Cannibal Coiffure

April 19, 2017

Here are a couple of travellers' reviews from the early 1800s:

 

"...if in anything the natives have a claim to originality and versatility of genius, it is in hairdressing"

 

"Their heads surpass imagination."

 

Whose hairdos sparked such wonder in foreign visitors in the early 19th century? Perhaps those of courtiers of London or Vienna in their powdered elaborate wigs?

 

No, it was the heads of the war-like cannibals of the beautiful Fiji islands that wowed educated missionaries and tough beche-de-mer traders alike.

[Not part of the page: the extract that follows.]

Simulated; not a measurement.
{"formula": "Mg4ZrN4", "space_group": "P-1", "property": "Seebeck coefficient against doping and temperature", "of": {"carriers": "holes"}, "method": {"name": "Boltzmann equation at a constant relaxation time, on HSE06's bands with spin–orbit coupling, as our own script fitted them to its levels and r²SCAN's", "program": "The DFT code and BoltzTraP2 26.3.1", "known_error": "In our only tests with gaps over 1 eV in r²SCAN, on three oxides and TiCoSb, whose gaps reach 2.2 eV, it fell short of all 14 measured coefficients, typically by a third."}, "notes": ["BoltzTraP2 interpolated the bands from 343 k-points that symmetry leaves distinct, and misses further points near the edges by about 1 meV.", "Each mass is that of one parabolic band with as many holes and the same conductivity or Seebeck coefficient.", "The values without an axis are for grains of all orientations side by side. In so low a symmetry the axes are the conductivity's principal ones, which are found anew at each doping and temperature.", "While one sign of carrier conducts, the coefficient depends on how the relaxation time changes with energy, and not on its length. The second set of values has scattering in proportion to the density of states, which in doped crystals missed measurements by more, nearly always falling short, and sometimes had the wrong sign.", "Doping only moves the Fermi level in the static crystal's bands, which is crude at 10²¹ per cm³. Phonon drag and polarons are left out, and whether the crystal can be so doped or so heated isn't calculated.", "The remaining notes are on the crystal's structure and ground state.", "The gap in r²SCAN is typically 20 to 30% too narrow, by our tests."], "caution": "Some of these results are doubtful; see the notes after them.", "structure": {"cell": {"a": 5.596, "b": 5.639, "c": 8.385, "alpha": 70.53, "beta": 81.18, "gamma": 67.37}, "sites": [["Mg", "2i", 0.2175, 0.3341, 0.2824], ["Mg", "2i", 0.2402, 0.5535, 0.9287], ["Mg", "2i", 0.2445, 0.9963, 0.0808], ["Mg", "2i", 0.2572, 0.7359, 0.5003], ["Zr", "2i", 0.2306, 0.1092, 0.7172], ["N", "2i", 0.0056, 0.0846, 0.3043], ["N", "2i", 0.0219, 0.3168, 0.8826], ["N", "2i", 0.3465, 0.3388, 0.4947], ["N", "2i", 0.4952, 0.8009, 0.8993]], "relaxed_in": "r²SCAN", "starting_structure": "a calculated one from the Materials Project"}, "values": {"net_doping_per_cm3": [1e+18, 1e+19, 1e+20, 1e+21], "seebeck_coefficient_microvolt_per_K": {"300 K": [657, 459, 265, 103], "600 K": [747, 549, 352, 163], "900 K": [797, 598, 401, 208]}, "seebeck_coefficient_with_scattering_by_density_of_states_microvolt_per_K": {"300 K": [594, 396, 201, 32], "600 K": [684, 486, 288, 103], "900 K": [741, 542, 345, 154]}, "seebeck_coefficient_by_axis_microvolt_per_K": {"best conducting": {"300 K": [643, 445, 250, 85], "600 K": [729, 530, 333, 144], "900 K": [778, 580, 382, 189]}, "second": {"300 K": [661, 463, 269, 106], "600 K": [751, 553, 356, 168], "900 K": [802, 604, 406, 214]}, "third": {"300 K": [705, 507, 313, 139], "600 K": [784, 586, 388, 191], "900 K": [824, 626, 428, 230]}}, "conductivity_over_relaxation_time_1e18_per_ohm_m_s": {"300 K": [0.011, 0.11, 1.0, 7.9], "600 K": [0.0068, 0.068, 0.66, 5.6], "900 K": [0.0048, 0.048, 0.47, 4.2]}, "conductivity_over_relaxation_time_by_axis_1e18_per_ohm_m_s": {"best conducting": {"300 K": [0.017, 0.17, 1.7, 11], "600 K": [0.0095, 0.095, 0.93, 7.3], "900 K": [0.0062, 0.062, 0.61, 5.2]}, "second": {"300 K": [0.011, 0.1, 1.0, 7.9], "600 K": [0.0068, 0.068, 0.67, 5.7], "900 K": [0.005, 0.05, 0.49, 4.4]}, "third": {"300 K": [0.0044, 0.044, 0.45, 4.7], "600 K": [0.004, 0.04, 0.39, 3.7], "900 K": [0.0033, 0.033, 0.32, 3.1]}}, "fermi_level_below_the_valence_band_top_eV": {"300 K": [-0.14, -0.08, -0.01, 0.07], "600 K": [-0.34, -0.22, -0.1, 0.03], "900 K": [-0.57, -0.39, -0.21, -0.02]}, "conductivity_mass_in_electron_masses": {"300 K": [2.6, 2.6, 2.7, 3.6], "600 K": [4.2, 4.2, 4.3, 5.1], "900 K": [5.9, 5.9, 5.9, 6.6]}, "seebeck_mass_in_electron_masses": {"300 K": [3.6, 3.6, 3.6, 3.7], "600 K": [3.6, 3.6, 3.6, 3.4], "900 K": [3.5, 3.5, 3.5, 3.4]}, "highest_power_factor_over_relaxation_time_1e10_W_per_m_K2_s": {"300 K": 9.6, "600 K": 15, "900 K": 18}, "doping_at_that_power_factor_per_cm3": {"300 K": 4e+20, "600 K": 8e+20, "900 K": 1e+21}, "seebeck_coefficient_at_that_power_factor_microvolt_per_K": {"300 K": 158, "600 K": 184, "900 K": 208}, "gap_of_these_bands_eV": 2.41}, "ground_state": {"method": "r²SCAN", "program": "dft", "energy_above_hull_meV_per_atom": 115, "magnetic_order": "none"}, "notes_on_the_results": {"notes": ["The bands are r²SCAN's, corrected by a fit to HSE06's own levels at 40 k-points. Near the edges the fit misses a point that is left out of it by about 8 meV, on average.", "The bands have a gap of 2.41 eV, against a gap of 1.87 eV in r²SCAN with spin–orbit coupling.", "Within 0.3 eV of their top, the valence bands have maxima at the zone-boundary point k = (0.5, 0, 0.5) (one valley), at Γ (one valley, 0.14 eV lower), at a point near k = (−0.29, 0.07, 0.42) (2 valleys, 0.22 eV lower), at a point near k = (0.33, 0.35, 0.56) (2 valleys, 0.24 eV lower) and further off at other points. Here k is in the reciprocal axes of the conventional cell. Valleys with a barrier of under 15 meV between them count as one.", "The highest power factor is sought among the dopings of 10¹⁷ to 10²¹ per cm³ that give the coefficient the carriers' own sign, and leave the Fermi level within 0.5 eV of the gap. At 900 K it is still rising at one of those limits."]}, "run_times": {"this_property": ["r²SCAN+SOC single point with band energies, 6 runs (18 atoms, 48 k-points): from 8 s (bands at 10 k-points) to 35 s (bands at 99 k-points) on 16 vCPUs (AMD EPYC), summing to 2.3 min.", "Gaussian-process model of a hybrid's correction to the bands, 3 runs: 2 to 3 s each on 4 vCPUs (Intel Xeon), summing to 7 s.", "HSE06+SOC single point with band energies, 2 runs (18 atoms, 18 k-points, light settings): 84 s (bands at 12 k-points) and 2.0 min (bands at 18 k-points) on 16 vCPUs (AMD EPYC).", "BoltzTraP2, band interpolation and Boltzmann transport (18 atoms, 10 bands, 343 irreducible k-points): 7 s on 4 vCPUs (Intel Xeon).", "BoltzTraP2, band interpolation and search for valleys (18 atoms, 10 bands, 343 irreducible k-points): 3 s on 4 vCPUs (Intel Xeon).", "Together these used 93 vCPU-minutes."]}}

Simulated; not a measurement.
{"formula": "Cu2ZnGeTe4", "space_group": "I-42m", "property": "Seebeck coefficient against doping and temperature", "of": {"carriers": "holes"}, "method": {"name": "Boltzmann equation at a constant relaxation time, on r²SCAN's bands with spin–orbit coupling and without rVV10", "program": "The DFT code and BoltzTraP2 26.3.1", "known_error": "In our tests on six undoped semimetals at 300 K, it had the wrong sign in four, and missed the measured coefficients by 9 to 177 μV/K. In later tests with the DFT code on ScAs and WSi₂, whose bands overlap by over 1 eV, it had the right signs, and missed their small coefficients by up to 7 μV/K. Our only test on a doped crystal whose bands overlap by over 0.1 eV in r²SCAN was Cu₃SbSe₄, which is really a semiconductor, and there it missed measured coefficients by up to 340 μV/K."}, "notes": ["BoltzTraP2 interpolated the bands from 389 k-points that symmetry leaves distinct, and misses further points near the edges by about 2 meV.", "Each mass is that of one parabolic band with as many holes and the same conductivity or Seebeck coefficient. Those are of the holes alone, and count the undoped crystal's own among them.", "The values without an axis are for grains of all orientations side by side.", "While one sign of carrier conducts, the coefficient depends on how the relaxation time changes with energy, and not on its length. The second set of values has scattering in proportion to the density of states, which in doped crystals missed measurements by more, nearly always falling short, and sometimes had the wrong sign. Among undoped semimetals it had the measured sign in CoSi, NbP, NbAs, TaAs and ScAs, but on r²SCAN's bands not in Fe₂VAl.", "Doping only moves the Fermi level in the static crystal's bands, which is crude at 10²¹ per cm³. Phonon drag and polarons are left out, and whether the crystal can be so doped or so heated isn't calculated.", "The remaining notes are on the crystal's structure and ground state.", "r²SCAN+rVV10 puts Cu's and Ag's filled d levels too high, so such a compound's gap is typically 0.6 to 1.1 eV too narrow, and can close."], "caution": "Some of these results are doubtful; see the notes after them.", "structure": {"cell": {"a": 5.994, "c": 11.917}, "sites": [["Cu", "4d", 0, 0.5, 0.25], ["Zn", "2a", 0, 0, 0], ["Ge", "2b", 0, 0, 0.5], ["Te", "8i", 0.2487, 0.2487, 0.3674]], "relaxed_in": "r²SCAN+rVV10", "starting_structure": "a calculated one from the Materials Project"}, "values": {"net_doping_per_cm3": [1e+18, 1e+19, 1e+20, 1e+21], "seebeck_coefficient_microvolt_per_K": {"300 K": [-5, -3, 19, 34], "600 K": [-7, -4, 32, 66], "900 K": [-3, 1, 36, 93]}, "seebeck_coefficient_with_scattering_by_density_of_states_microvolt_per_K": {"300 K": [-23, -21, -3, 8], "600 K": [-32, -31, -15, 15], "900 K": [-25, -25, -18, 17]}, "seebeck_coefficient_by_axis_microvolt_per_K": {"a": {"300 K": [-11, -8, 15, 35], "600 K": [-18, -14, 23, 68], "900 K": [-18, -14, 23, 96]}, "c": {"300 K": [8, 10, 28, 32], "600 K": [18, 21, 50, 62], "900 K": [36, 39, 65, 87]}}, "conductivity_over_relaxation_time_1e18_per_ohm_m_s": {"300 K": [10, 10, 11, 46], "600 K": [12, 12, 12, 45], "900 K": [15, 15, 15, 45]}, "conductivity_over_relaxation_time_by_axis_1e18_per_ohm_m_s": {"a": {"300 K": [11, 10, 11, 46], "600 K": [13, 13, 13, 46], "900 K": [16, 16, 16, 45]}, "c": {"300 K": [9.0, 9.1, 10, 46], "600 K": [11, 11, 12, 45], "900 K": [13, 13, 14, 44]}}, "undoped_seebeck_coefficient_microvolt_per_K": {"300 K": -5, "600 K": -8, "900 K": -3}, "undoped_seebeck_coefficient_with_scattering_by_density_of_states_microvolt_per_K": {"300 K": -23, "600 K": -32, "900 K": -25}, "undoped_seebeck_coefficient_by_axis_microvolt_per_K": {"a": {"300 K": -11, "600 K": -18, "900 K": -19}, "c": {"300 K": 7, "600 K": 17, "900 K": 36}}, "undoped_conductivity_over_relaxation_time_1e18_per_ohm_m_s": {"300 K": 10, "600 K": 12, "900 K": 15}, "undoped_conductivity_over_relaxation_time_by_axis_1e18_per_ohm_m_s": {"a": {"300 K": 11, "600 K": 13, "900 K": 16}, "c": {"300 K": 9.0, "600 K": 11, "900 K": 13}}, "undoped_carriers_of_each_sign_per_cm3": {"300 K": 6.1e+19, "600 K": 8.1e+19, "900 K": 1.2e+20}, "fermi_level_below_the_valence_band_top_eV": {"300 K": [0.1, 0.1, 0.15, 0.44], "600 K": [0.09, 0.1, 0.15, 0.43], "900 K": [0.08, 0.09, 0.13, 0.41]}, "conductivity_mass_in_electron_masses": {"300 K": [0.48, 0.48, 0.51, 0.61], "600 K": [0.51, 0.51, 0.52, 0.62], "900 K": [0.54, 0.54, 0.55, 0.64]}, "seebeck_mass_in_electron_masses": {"300 K": [0.58, 0.59, 0.65, 1.1], "600 K": [0.67, 0.68, 0.72, 1.1], "900 K": [0.79, 0.79, 0.83, 1.2]}, "highest_power_factor_over_relaxation_time_1e10_W_per_m_K2_s": {"300 K": 5.3, "600 K": 20, "900 K": 39}, "doping_at_that_power_factor_per_cm3": {"300 K": 1e+21, "600 K": 1e+21, "900 K": 1e+21}, "seebeck_coefficient_at_that_power_factor_microvolt_per_K": {"300 K": 34, "600 K": 66, "900 K": 93}, "with_a_coefficient_of_at_least_100_microvolt_per_K": {"highest_power_factor_over_relaxation_time_1e10_W_per_m_K2_s": {"900 K": 31}, "doping_at_that_power_factor_per_cm3": {"900 K": 6e+20}, "seebeck_coefficient_at_that_power_factor_microvolt_per_K": {"900 K": 100}}, "overlap_of_these_bands_eV": 0.25}, "ground_state": {"method": "r²SCAN+rVV10", "program": "dft", "energy_above_hull_meV_per_atom": 14, "magnetic_order": "none"}, "notes_on_the_results": {"notes": ["The undoped crystal's own electrons and holes change the coefficient by 10 μV/K or more up to 10²⁰ per cm³ at 300 K, up to 10²⁰ at 600 K and up to 10²⁰ at 900 K, and the second set's often at heavier doping and lower temperature too. Those values, of which some even have their sign reversed, hang on the overlap, and on giving electrons and holes the same relaxation time. r²SCAN can close a real gap. HSE06 gives these bands a gap of 0.22 eV.", "The bands have an overlap of 0.25 eV, against an overlap of 0.10 eV without spin–orbit coupling. A narrow gap or an overlap can change much with the method, and these results with it.", "Within 0.3 eV of their top, the valence bands have maxima at Γ (one valley) and at Γ (one valley, 0.15 eV lower).", "If the real crystal has a gap, even HSE06 may leave it too narrow or closed, since the structure was relaxed without one, which can move the bonds that set it.", "The undoped values hang on the overlap, and the coefficient above all on the assumption that electrons and holes have the same relaxation time.", "The highest power factor is sought among the dopings of 10¹⁷ to 10²¹ per cm³ that give the coefficient the carriers' own sign, and leave the Fermi level within 0.5 eV of the overlap. At 300, 600 and 900 K it is still rising at one of those limits. At 300, 600 and 900 K its coefficient is under 100 μV/K in size, so the carriers' own conduction of heat would leave a poor thermoelectric."]}, "run_times": {"this_property": ["r²SCAN single point, 2 runs (8 atoms): 7 s (75 k-points) and 25 s (432 k-points) on 4 vCPUs (AMD EPYC).", "r²SCAN single point with band energies, 2 runs (8 atoms, 200 k-points): 15 s (bands at 14 k-points) and 37 s (bands at 112 k-points) on 4 vCPUs (AMD EPYC).", "r²SCAN single point with band energies (8 atoms, 200 k-points, bands at 301 k-points): 18 s on 16 vCPUs (AMD EPYC).", "r²SCAN+SOC single point with band energies, 4 runs (8 atoms, 245 k-points): from 43 s (bands at 87 k-points) to 94 s (bands at 206 k-points) on 16 vCPUs, summing to 3.9 min.", "BoltzTraP2, band interpolation and Boltzmann transport (8 atoms, 8 bands, 389 irreducible k-points): 9 s on 4 vCPUs (AMD EPYC).", "BoltzTraP2, band interpolation and search for valleys (8 atoms, 8 bands, 389 irreducible k-points): 10 s on 4 vCPUs (AMD EPYC).", "Together these used 75 vCPU-minutes."]}}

The engraving above also shows examples of face-painting styles.

 

Here are some more images to give you a taste of the variety of Fiji male coiffure. They're more than 150 years old, so lack the pixels for a sharp image, but they're all that exist now.

 

 

 

Let your mind run riot with the colours!

 

"The (coiffures) seem to be carved out of some solid substance and are variously coloured. Jet black, blue black, ashy white, and several shades of red prevail. Among young people bright red and flaxen are in favour. Sometimes two or more colours meet on the same head."

 

So wrote Thomas Williams, Methodist missionary, in Fiji and the Fijians, his remarkable work of anthropology published in 1858, which included these engravings.

 

 

This is the time when the ancestor of my character Inspector Joe Horseman, of the Fiji Police Force, was shipwrecked in Fiji and captured by the local chief. Aristocratic men sported the most flamboyant hairdos. Most chiefs had a personal hairdresser, who often laboured for several hours a day over a number of days to achieve the perfection Fijians prized in all crafts. The style was preserved not only by unguents, but by resting the neck on an elevated wooden rack to sleep. Warriors willing to sacrifice comfort and sleep to preserve their 'dos were tough indeed.

 

 

The photographs on the right and below (Pulman collection, Auckland Museum) are from later in the 1800s, when portraits were staged in studios. The necklace is from split whales' teeth, and would only have been worn by a chief.

 

 

 Visitors to Fiji today no longer see these creative hairstyles, although Fijian men do tend to take pride in their appearance, particularly for special occasions.

 

It intrigues me that the tribal wars and cannibal practices of Fijians of this era remain well-known, but their uniquely creative hairdressing arts are mostly forgotten. We are fortunate Thomas Williams' book is still in print and historic photograph collections preserve this evidence.

 

So, spending considerable time, resources, and sacrificing comfort in the pursuit of personal beauty may be a universal human practice, subject to changing fashions and values.

 

 I'll end with my favourite quote from an unknown visitor to Fiji, recorded by Thomas Williams.

"Surely the beau-ideal of hairdressing must reside in Fiji"

 

Now I'm off to the hairdresser, my hair's a mess!